A table appeared in Business Week (Sep 6th 2004) showing the pay gap between men and women in different European countries working full time, with results which were counter to what one might expect. The gap was measured in hourly pay of women aged 16-64 in full time employment compared to men:
EU average = 16%
Britain = 21%
Germany = 21%
Sweden = 18%
Norway = 17%
France = 13%
Italy = 6%
You would have expected the Nordic/North Europeans to be more equal than the macho Mediterraneans. When I first saw the chart I said to my husband half- jokingly (we were probably watching Queer Eye for the Straight Guy or something) that maybe the better dressed the men (ie the more men paid as much attention to their clothes and styling in the workplace as women), the less the pay gap. He said it could equally be 'the more Catholic' or 'the better the food and wine'.
Seriously though, maybe there is something about the acceptability of 'feminine' traits (interest in clothes, wine, food - Catholicism a more feminine religion than Protestantism? {discuss in no more than 2 pages of A4}) at work in some countries, versus the assumption in other countries that women are somehow too distracted by such frivolities to be doing their job properly like the dull, focused men around them.
An article on August 3rd in the Financial Time's Creative Business supplement (subscription required), entitled 'Closing the Culture Gap', says that Samsung Electronic's European design centre's Masterpiece project, of four mobile handsets to replicate European concepts of high status premium products, failed to win over top management, because there is a less well developed market for premium products in Korea "and nowhere near the same sense that a phone can become integral to an individual's self-image and self-esteem."

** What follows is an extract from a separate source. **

8.54, 39.92], [6.58, 9.98, 39.53], [6.63, 8.54, 38.57], [2.12, 8.54, 38.2], [2.94, 9.98, 37.72], [5.29, 8.54, 37.5], [0.54, 8.54, 37.53], [4.49, 9.98, 36.98], [0.32, 8.54, 35.82], [4.27, 9.98, 35.27], [6.98, 9.98, 35.32], [1.89, 8.55, 35.14], [2.69, 9.97, 34.61], [5.65, 9.98, 34.24], [5.72, 8.53, 33.32], [2.81, 9.93, 32.87], [2.88, 8.48, 31.94], [5.84, 8.44, 31.59], [6.59, 9.91, 31.15], [1.61, 8.59, 30.72], [4.28, 7.9, 31.05], [0.67, 9.99, 30.45]], "relaxed_positions_A": [[0.93, 5.64, 7.27], [2.79, 8.57, 7.53], [2.79, 0.48, 8.47], [0.93, 9.96, 8.8], [2.79, 6.22, 9.17], [0.93, 4.21, 9.15], [0.93, 7.77, 10.4], [2.8, 10.9, 10.56], [0.93, 2.46, 11.76], [2.79, 5.42, 11.98], [2.79, 9.04, 13.1], [0.93, 7.04, 13.12], [2.79, 3.08, 13.63], [0.93, 1.07, 13.66], [0.93, 4.69, 14.76], [2.79, 7.66, 15.02], [0.93, 10.87, 16.14], [2.79, 2.34, 16.4], [2.79, 5.96, 17.5], [0.93, 3.95, 17.52], [2.79, 11.49, 18.04], [0.93, 9.49, 18.06], [0.93, 1.6, 19.16], [2.79, 4.57, 19.42], [0.93, 7.78, 20.54], [2.79, 10.75, 20.8], [2.79, 2.87, 21.9], [0.93, 0.86, 21.93], [2.79, 8.41, 22.44], [0.93, 6.4, 22.46], [0.95, 10.04, 23.56], [2.78, 1.49, 23.81], [0.93, 4.73, 25.01], [2.8, 7.69, 25.17], [2.88, 11.33, 26.34], [1.01, 9.38, 26.28], [2.73, 5.39, 26.78], [0.77, 3.74, 28.11], [0.87, 7.09, 27.94], [2.95, 9.89, 28.2], [4.66, 5.64, 7.27], [6.52, 8.57, 7.53], [6.51, 0.48, 8.47], [4.65, 9.96, 8.8], [6.51, 6.22, 9.17], [4.65, 4.21, 9.15], [4.65, 7.77, 10.4], [6.52, 10.9, 10.56], [4.65, 2.46, 11.76], [6.52, 5.42, 11.98], [6.52, 9.04, 13.1], [4.65, 7.04, 13.12], [6.52, 3.08, 13.63], [4.65, 1.07, 13.66], [4.65, 4.69, 14.76], [6.52, 7.66, 15.02], [4.65, 10.87, 16.14], [6.52, 2.34, 16.4], [6.52, 5.96, 17.5], [4.65, 3.95, 17.52], [6.52, 11.49, 18.04], [4.65, 9.49, 18.06], [4.65, 1.6, 19.16], [6.52, 4.57, 19.42], [4.65, 7.78, 20.54], [6.52, 10.75, 20.8], [6.52, 2.87, 21.9], [4.65, 0.86, 21.93], [6.52, 8.41, 22.44], [4.65, 6.4, 22.46], [4.67, 10.02, 23.58], [6.51, 1.46, 23.82], [4.61, 4.47, 25.05], [6.57, 7.72, 25.19], [6.61, 11.35, 26.33], [4.66, 9.23, 26.28], [6.48, 5.38, 26.73], [4.56, 3.43, 27.2], [4.65, 6.93, 27.91], [6.74, 10.04, 28.34], [7.16, 11.42, 48.17], [3.71, 1.36, 48.63], [6.53, 1.35, 48.75], [1.35, 11.42, 47.92], [2.34, 1.35, 47.75], [5.05, 1.35, 47.76], [5.66, 11.42, 46.77], [2.81, 1.35, 46.07], [2.88, 11.42, 45.16], [5.84, 11.42, 44.97], [6.69, 1.35, 44.54], [1.55, 11.42, 44.09], [4.3, 11.42, 44.21], [0.75, 1.35, 43.66], [4.02, 11.41, 42.49], [0.53, 1.35, 41.94], [3.23, 1.35, 41.98], [5.58, 11.41, 41.75], [6.39, 1.35, 41.27], [1.89, 1.35, 40.9], [1.94, 11.41, 39.94], [6.56, 1.35, 39.55], [6.6, 11.42, 38.59], [2.1, 11.42, 38.22], [2.92, 1.35, 37.74], [5.26, 11.42, 37.51], [0.52, 11.41, 37.55], [4.47, 1.35, 37.0], [0.3, 11.41, 35.84], [4.25, 1.36, 35.27], [6.95, 1.35, 35.33], [1.85, 11.41, 35.08], [2.67, 1.35, 34.59], [5.62, 1.36, 34.23], [5.68, 11.41, 33.29], [2.79, 1.34, 32.85], [2.93, 11.37, 31.89], [5.63, 11.36, 31.54], [6.45, 1.34, 31.04], [1.43, 11.42, 30.91], [4.16, 11.15, 30.85], [0.64, 1.37, 31.01], [7.16, 2.79, 48.17], [3.71, 4.24, 48.63], [6.53, 4.23, 48.75], [1.35, 2.79, 47.92], [2.34, 4.23, 47.75], [5.05, 4.23, 47.76], [5.66, 2.79, 46.77], [2.81, 4.23, 46.07], [2.88, 2.79, 45.16], [5.84, 2.79, 44.97], [6.69, 4.23, 44.54], [1.55, 2.79, 44.09], [4.3, 2.79, 44.21], [0.75, 4.23, 43.66], [4.02, 2.78, 42.49], [0.53, 4.23, 41.94], [3.23, 4.22, 41.98], [5.58, 2.79, 41.75], [6.39, 4.22, 41.27], [1.89, 4.23, 40.9], [1.94, 2.79, 39.94], [6.56, 4.23, 39.55], [6.6, 2.79, 38.59], [2.1, 2.79, 38.22], [2.92, 4.23, 37.74], [5.26, 2.79, 37.51], [0.52, 2.79, 37.55], [4.47, 4.23, 37.0], [0.3, 2.78, 35.84], [4.26, 4.23, 35.28], [6.96, 4.22, 35.34], [1.85, 2.79, 35.07], [2.68, 4.24, 34.62], [5.64, 4.21, 34.23], [5.69, 2.79, 33.25], [2.84, 4.28, 32.89], [2.93, 2.84, 31.91], [5.63, 2.86, 31.47], [6.54, 4.28, 30.98], [1.4, 2.81, 31.05], [4.14, 3.01, 30.82], [0.69, 4.21, 30.35], [7.16, 5.67, 48.17], [3.71, 7.11, 48.63], [6.53, 7.11, 48.75], [1.35, 5.67, 47.92], [2.34, 7.11, 47.75], [5.05, 7.1, 47.76], [5.66, 5.67, 46.77], [2.81, 7.1, 46.07], [2.88, 5.67, 45.16], [5.84, 5.67, 44.97], [6.69, 7.1, 44.54], [1.55, 5.67, 44.09], [4.3, 5.67, 44.21], [0.75, 7.1, 43.66], [4.02, 5.66, 42.49], [0.53, 7.11, 41.94], [3.23, 7.1, 41.98], [5.58, 5.66, 41.75], [6.39, 7.1, 41.27], [1.89, 7.1, 40.9], [1.94, 5.66, 39.94], [6.56, 7.1, 39.55], [6.6, 5.66, 38.59], [2.1, 5.67, 38.22], [2.92, 7.11, 37.74], [5.26, 5.67, 37.51], [0.52, 5.66, 37.55], [4.47, 7.1, 37.0], [0.3, 5.66, 35.84], [4.23, 7.09, 35.28], [6.95, 7.1, 35.35], [1.86, 5.65, 35.15], [2.62, 7.1, 34.65], [5.62, 7.08, 34.27], [5.74, 5.66, 33.29], [2.54, 7.11, 32.93], [2.85, 5.73, 31.95], [5.83, 5.74, 31.55], [6.76, 7.11, 31.07], [1.58, 5.63, 30.75], [4.26, 6.33, 31.09], [0.82, 7.09, 30.3], [7.16, 8.54, 48.17], [3.71, 9.99, 48.63], [6.53, 9.98, 48.75], [1.35, 8.54, 47.92], [2.34, 9.98, 47.75], [5.05, 9.98, 47.76], [5.66, 8.54, 46.77], [2.81, 9.98, 46.07], [2.88, 8.54, 45.16], [5.84, 8.54, 44.97], [6.69, 9.98, 44.54], [1.55, 8.54, 44.09], [4.3, 8.54, 44.21], [0.75, 9.98, 43.66], [4.02, 8.54, 42.49], [0.53, 9.98, 41.94], [3.23, 9.97, 41.98], [5.58, 8.54, 41.75], [6.39, 9.97, 41.27], [1.89, 9.98, 40.9], [1.94, 8.54, 39.94], [6.56, 9.98, 39.55], [6.6, 8.54, 38.59], [2.1, 8.54, 38.22], [2.92, 9.98, 37.74], [5.26, 8.54, 37.51], [0.52, 8.54, 37.55], [4.47, 9.98, 37.0], [0.3, 8.54, 35.84], [4.25, 9.98, 35.28], [6.95, 9.98, 35.34], [1.86, 8.55, 35.15], [2.66, 9.97, 34.62], [5.63, 9.98, 34.25], [5.7, 8.52, 33.33], [2.77, 9.93, 32.88], [2.85, 8.49, 31.94], [5.81, 8.44, 31.61], [6.56, 9.92, 31.18], [1.58, 8.59, 30.71], [4.25, 7.89, 31.06], [0.64, 9.99, 30.47]], "largest_force_eV_per_A": 0.063}, "notes_on_the_results": {"warnings": ["The slab of Si₃N₄ carries a field, by which its levels are put 0.45 eV higher at the interface than in its middle. The values are less sure for that.", "Alone, the slab of Si₃N₄ has states deep in its gap, as a face that isn't fully reconstructed does. Its bare levels, the dipole and the work may therefore be far from a real surface's, and so may the line-up where the crystals hardly bond.", "The joined cell has rearranged, moving an atom of Se in HfSe₃ by 1.3 Å, and another search could end elsewhere.", "The crystals have begun to react or mix, and the values include that. These atoms have lost at least half of their shortest bonds to their own crystal, and are bonded to the other: 1 Se of HfSe₃ (from Se to Si)."]}, "run_times": ["structure search with the learned potential PET-MAD and D3 (248 atoms): 1,041 s on 16 vCPUs (AMD EPYC).", "r²SCAN+rVV10 potentials and edges of a bulk crystal in our DFT code, 2 runs (8 to 14 atoms): 6 to 7 s each on 16 vCPUs (AMD EPYC).", "HSE06 band edges of a bulk crystal in our DFT code, 2 runs (8 to 14 atoms): 12 to 15 s each on 16 vCPUs (AMD EPYC).", "r²SCAN+rVV10 relaxation of a slab in our DFT code, 5 runs (80 to 248 atoms): 86 to 816 s each on 16 vCPUs (AMD EPYC, Intel Xeon).", "r²SCAN+rVV10 single point of a slab in our DFT code, 5 runs (80 to 248 atoms): 61 to 509 s each on 16 vCPUs (AMD EPYC, Intel Xeon)."]}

As the person saying this is Harry Choi, who manages the European centre and who is presumably Korean, I hesitate to disagree, but it seems to me that Koreans also have a sense that their phone is integral to their self-image and self-esteem, but have a different aesthetic and design sense of what a phone that complements their self image should look like.
Take the jewel-encrusted Samsung T500, which was clearly designed to fit the desired self-image of a certain type of woman, but probably not a Western European woman. (It seems to feature mostly on Russian mobile phone sites now...). Apparently the British designers at the Samsung Electronic European design centre came up with a model for women modelled in a cool, heavy ceramic material - no doubt very minimalist and chic to a Western European eye, but possibly looking rather dull to Korean eyes. Another model was cased in wood, titanium and silver plate, to appeal to Jaguar car owners.
Having gone so far as to set up a European design centre in order to understand cultural differences, it does seem odd that 70% of their designs never reach the consumer. Failure of nerve by top management? Or is this the norm for design centres? Or were their designs not very good or not deemed commercially viable?